The vast majority of Muslims will do this completely on their own, anyway. But it doesn’t hurt to show our recognition and appreciation for such a life well-lived, according to the dictates of decency and compassion, reflecting the core spiritual and humanitarian values Islam teaches.
The next part of Baha’u’llah’s prayer naturally follows, whereby God will then “exalt” such pious, faithful and outstanding Muslims by instilling and heightening awareness, in each and every Muslim, as well as in each and every one of us, of all those daily religious practices, pious deeds, and acts of goodwill “which will exalt their stations” and which will redound to the good reputation of “true Islam.”
Whatever can and will “exalt their stations” will, in turn, “change their abasement into might, their poverty into wealth, their destruction into advancement, their distress into peace of mind and their fear into security and tranquility.”
This is the promise. This is the outcome. This is the answer to Baha’u’llah’s prayer for Islam, if we simply follow the instructions within the prayer itself.
Every Baha’i prayer is a call to action. Therefore Baha’u’llah’s prayer for Islam is a call to action by way of reaching out to our Muslim friends and neighbors, by showing our support, and by exemplifying our compassion.
The watchword of the Baha’i Faith is unity. This includes unity among religions, races and nations, without exception. That’s what makes the Baha’i teachings on unity so exceptional, and so vitally important in this day and age. So try saying Baha’u’llah’s prayer for Islam aloud, in the privacy of your home, and then meditate. By so meditating, try to contemplate, ponder, wonder, imagine, envision, and make a wish for someone else—and then, through your actions, try your very best to make it all come true.
Let’s be true-blue friends to those Muslims who are our friends at home and at work. If we make them feel more at home today, we will feel more at home tomorrow. Know that we will be the first to benefit if each one of us reaches out in true friendship to our Muslim friends and neighbors.

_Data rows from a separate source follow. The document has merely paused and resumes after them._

S 8.33 2.788 -0.017
Ga 9.76 -6.895 1.4
Ga 6.878 -4.153 1.374
Ga 4.246 -1.367 1.402
Ga 9.725 -1.381 1.404
Ga 6.852 1.402 1.403
S 8.307 -0.013 2.851

S in place of one Ga atom (Ga23S13Si12, charge +3), loosely relaxed in r2SCAN:
48
Lattice="2.7675 -8.3025 -5.6187 2.7675 8.3025 -5.6187 8.3025 -2.7675 5.6187" pbc="T T T"
Si 5.476 -0.039 -11.075
Si 5.629 -2.735 -8.472
Si 5.453 2.567 -8.485
S 8.437 -0.246 -8.236
Ga 4.009 -3.97 -7.134
Ga 4.096 1.327 -6.967
Ga 6.905 -1.472 -6.934
S 5.726 -5.112 -6.013
Si 8.412 -2.783 -5.587
S 5.542 -0.02 -5.578
Si 2.792 2.757 -5.601
S 3.806 -6.905 -4.314
Ga 6.88 -4.085 -4.273
Ga 4.169 4.137 -4.26
Ga 9.659 -1.367 -4.172
Ga 4.048 -1.329 -4.189
Ga 7.002 1.371 -4.225
Ga 12.317 -4.188 -4.101
Si 8.284 -5.525 -2.86
S 5.619 2.799 -2.872
S 5.477 -2.795 -2.826
Si 8.296 0.006 -2.785
Si 2.762 0.067 -2.759
S 10.987 -2.823 -2.726
Ga 6.896 -6.924 -1.486
Ga 4.179 -4.343 -1.491
Ga 4.175 1.475 -1.458
Ga 9.611 -9.662 -1.412
Ga 6.863 -1.336 -1.422
Ga 9.748 1.301 -1.416
Ga 6.952 4.193 -1.426
Ga 9.518 -4.188 -1.343
Ga 1.484 -1.297 -1.295
S 8.36 -8.285 0.036
Si 5.589 -5.596 -0.007
Si 11.028 -5.465 -0.001
S 2.851 -2.841 -0.025
S 8.256 -2.722 0.026
Si 5.484 0.058 -0.042
S 8.337 2.766 -0.007
Ga 6.846 1.408 1.339
Ga 9.768 -6.894 1.4
Ga 6.942 -4.226 1.399
Ga 4.289 -1.397 1.437
Ga 9.735 -1.367 1.418
Si 5.634 -2.852 2.806
S 8.26 0.037 2.797
S 8.381 -5.519 2.877

S in place of one Ga atom (Ga23S13Si12, charge +1), loosely relaxed in r2SCAN:
48
Lattice="2.7675 -8.3025 -5.6187 2.7675 8.3025 -5.6187 8.3025 -2.7675 5.6187" pbc="T T T"
Si 5.374 2.586 -8.467
Si 5.56 -2.733 -8.439
S 8.323 -0.047 -8.383
Ga 4.307 -4.11 -6.96
Ga 6.988 -1.436 -7.037
Ga 4.082 1.312 -6.944
S 5.836 -5.374 -5.75
Si 2.877 -2.778 -5.579
Si 13.555 -2.786 -5.583
Si 8.394 -2.712 -5.628
S 5.555 -0.017 -5.589
Si 8.302 2.741 -5.641
Si 2.764 2.752 -5.599
S 3.415 -6.667 -4.599
Ga 7.121 -4.121 -4.246
Ga 9.664 -1.333 -4.216
Ga 6.986 1.385 -4.214
Ga 4.094 4.152 -4.232
Ga 12.368 -4.227 -4.14
Ga 4.131 -1.378 -4.148
S 5.581 2.787 -2.85
Si 8.343 -5.55 -2.795
S 5.581 -2.808 -2.818
S 11.007 -2.814 -2.765
Si 8.309 -0.001 -2.8
Si 8.302 5.494 -2.832
Si 2.823 0.046 -2.748
Ga 9.561 -9.584 -1.501
Ga 6.875 -6.884 -1.512
Ga 4.165 -4.289 -1.543
Ga 6.952 -1.37 -1.383
Ga 1.395 -1.235 -1.354
Ga 9.697 1.308 -1.395
Ga 4.25 1.388 -1.385
Ga 6.928 4.178 -1.395
Ga 9.693 -4.283 -1.328
S 2.747 -2.799 -0.062
S 8.321 -8.232 0.01
S 8.348 -2.796 0.031
Si 5.566 -0.039 0.005
S 8.286 2.716 0.005
Ga 9.732 -6.841 1.406
Ga 6.881 -4.163 1.374
Ga 9.766 -1.398 1.448
Ga 4.17 -1.34 1.436
Ga 6.875 1.335 1.434
S 8.297 -5.475 2.866
S 8.352 0.007 2.875

S in place of one Ga atom (Ga23S13Si12, charge +2, atomic moments summing to 0.6 μB), loosely relaxed in r2SCAN:
48
Lattice="2.7675 -8.3025 -5.6187 2.7675 8.3025 -5.6187 8.3025 -2.7675 5.6187" pbc="T T T"
Si 5.582 -2.708 -8.495
Si 5.419 2.575 -8.48
S 8.404 -0.17 -8.277
Ga 4.143 -4.009 -7.077
Ga 6.936 -1.475 -6.983
Ga 4.077 1.319 -6.966
S 5.766 -5.205 -5.905
Si 8.377 -2.768 -5.603
Si 2.795 -2.726 -5.607
S 5.548 -0.01 -5.597
Si 8.344 2.715 -5.628
Si 2.775 2.757 -5.607
Si 13.686 -2.791 -5.518
S 3.681 -6.868 -4.385
Ga 4.128 4.16 -4.262
Ga 6.984 -4.117 -4.223
Ga 9.638 -1.363 -4.192
Ga 4.091 -1.342 -4.178
Ga 6.984 1.385 -4.22
Ga 12.319 -4.187 -4.142
S 5.586 2.803 -2.87
Si 8.303 -5.555 -2.805
S 5.524 -2.791 -2.819
S 10.982 -2.816 -2.755
Si 8.295 0.006 -2.798
Si 2.794 0.058 -2.758
Ga 9.594 -9.614 -1.465
Ga 6.911 -6.938 -1.463
Ga 4.194 -4.329 -1.522
Ga 6.897 -1.334 -1.399
Ga 9.719 1.305 -1.413
Ga 4.191 1.445 -1.42
Ga 6.932 4.193 -1.415
Ga 9.595 -4.226 -1.333
Ga 1.456 -1.269 -1.316
S 2.824 -2.83 -0.05
S 8.349 -8.287 0.043
S 8.295 -2.749 0.028
Si 5.513 0.029 -0.017
S 8.304 2.748 -0.012
Ga 9.762 -6.869 1.404
Ga 6.925 -4.205 1.393
Ga 4.242 -1.368 1.441
Ga 9.752 -1.382 1.43
Ga 6.856 1.382 1.384
Si 5.6 -2.838 2.8
S 8.303 0.031 2.828
S 8.359 -5.508 2.868

Ga in place of one S atom (Ga25S11Si12, charge +1), relaxed in r2SCAN:
48
Lattice="2.7675 -8.3025 -5.6187 2.7675 8.3025 -5.6187 8.3025 -2.7675 5.6187" pbc="T T T"
Si 5.493 -2.85 -8.592
Ga 6.892 -1.439 -7.347
Ga 4.142 1.341 -7.33
Ga 4.19 -4.067 -7.035
Si 8.182 -2.636 -5.687
Ga 5.452 -0.07 -5.691
Si 2.843 2.579 -5.665
S 5.562 -5.486 -5.613
Si 13.801 -2.76 -5.632
Si 2.906 -2.606 -5.639
Si 8.161 2.609 -5.571
S 5.512 5.482 -5.62
Ga 4.098 -6.884 -4.295
Ga 12.449 -4.183 -4.303
Ga 9.613 -1.287 -4.337
Ga 4.105 4.032 -4.289
Ga 6.999 -4.086 -4.204
Ga 6.876 1.285 -3.995
Ga 4.167 -1.36 -3.948
S 10.969 -2.773 -2.985
S 5.547 -8.28 -2.93
Si 2.767 -5.497 -2.917
Si 8.299 -5.509 -2.794
Si 8.329 -0.081 -2.761
S 11.052 2.736 -2.805
Si 8.256 5.531 -2.814
S 5.534 -2.838 -2.69
Si 2.715 -0.022 -2.695
S 5.479 2.762 -2.742
Ga 9.694 -9.749 -1.459
Ga 6.874 -6.85 -1.42
Ga 4.09 -4.296 -1.364
Ga 9.697 -4.172 -1.408
Ga 9.72 1.268 -1.403
Ga 6.857 4.237 -1.407
Ga 1.327 -1.381 -1.346
Ga 6.955 -1.392 -1.341
Ga 4.12 1.321 -1.334
S 8.348 -8.247 -0.062
S 8.256 2.737 -0.051
Si 5.556 -0.017 -0.01
S 8.262 -2.851 0.068
Ga 9.796 -6.81 1.341
Ga 6.758 -4.248 1.445
Ga 9.747 -1.461 1.427
Ga 4.212 -1.409 1.35
Ga 6.834 1.374 1.426
S 8.328 0.01 2.802

Ga in place of one S atom (Ga25S11Si12, charge +3), relaxed in r2SCAN:
48
Lattice="2.7675 -8.3025 -5.6187 2.7675 8.3025 -5.6187 8.3025 -2.7675 5.6187" pbc="T T T"
Si 5.475 -2.784 -8.541
Ga 7.016 -1.513 -7.307
Ga 4.008 1.52 -7.329
Ga 4.191 -4.088 -7.031
S 5.574 -5.487 -5.618
Si 2.819 -2.734 -5.626
Si 8.213 -2.662 -5.612
Si 2.802 2.661 -5.613
Si 8.266 2.68 -5.589
S 5.55 5.492 -5.627
Ga 5.447 0.062 -5.508
Ga 4.155 -6.913 -4.302
Ga 12.508 -4.142 -4.336
Ga 9.629 -1.305 -4.292
Ga 4.118 4.113 -4.268
Ga 6.979 -4.113 -4.187
Ga 3.977 -1.561 -3.917
Ga 7.089 1.534 -3.903
S 5.578 -8.278 -2.888
Si 2.838 -5.54 -2.887
S 11.009 -2.762 -2.944
Si 8.313 -5.507 -2.798
S 11.076 2.712 -2.803
S 5.523 -2.841 -2.685
Si 8.302 -0.103 -2.745
Si 2.757 0.084 -2.737
S 5.504 2.828 -2.735
Ga 9.733 -9.726 -1.476
Ga 6.931 -6.863 -1.412
Ga 9.686 -4.182 -1.394
Ga 1.403 -1.435 -1.409
Ga 9.661 1.327 -1.39
Ga 6.896 4.288 -1.397
Ga 4.125 -4.284 -1.344
Ga 6.914 -1.387 -1.318
Ga 4.172 1.361 -1.324
Si 0.053 0.031 -0.079
S 8.336 -8.312 -0.043
Si 5.568 0.017 0.013
S 8.27 2.789 -0.034
S 8.294 -2.806 0.055
Ga 9.724 -6.927 1.365
Ga 6.837 -4.187 1.446
Ga 4.233 -1.382 1.372
Ga 9.7 -1.411 1.417
Ga 6.865 1.413 1.421
Si 5.527 -2.751 2.802
S 8.333 0.037 2.787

Let’s make an effort, one and all, to combat Islamophobia. Together, let’s make this world a better place, partly by doing our part to respond to the crisis that the contemporary Muslim world is experiencing today. This is not paternalism. This is brotherly love. This is humanity. This is the love of God acting through each and every one of us. This is personal and social salvation. This is unity, which is the closest thing to paradise we can experience here on Earth.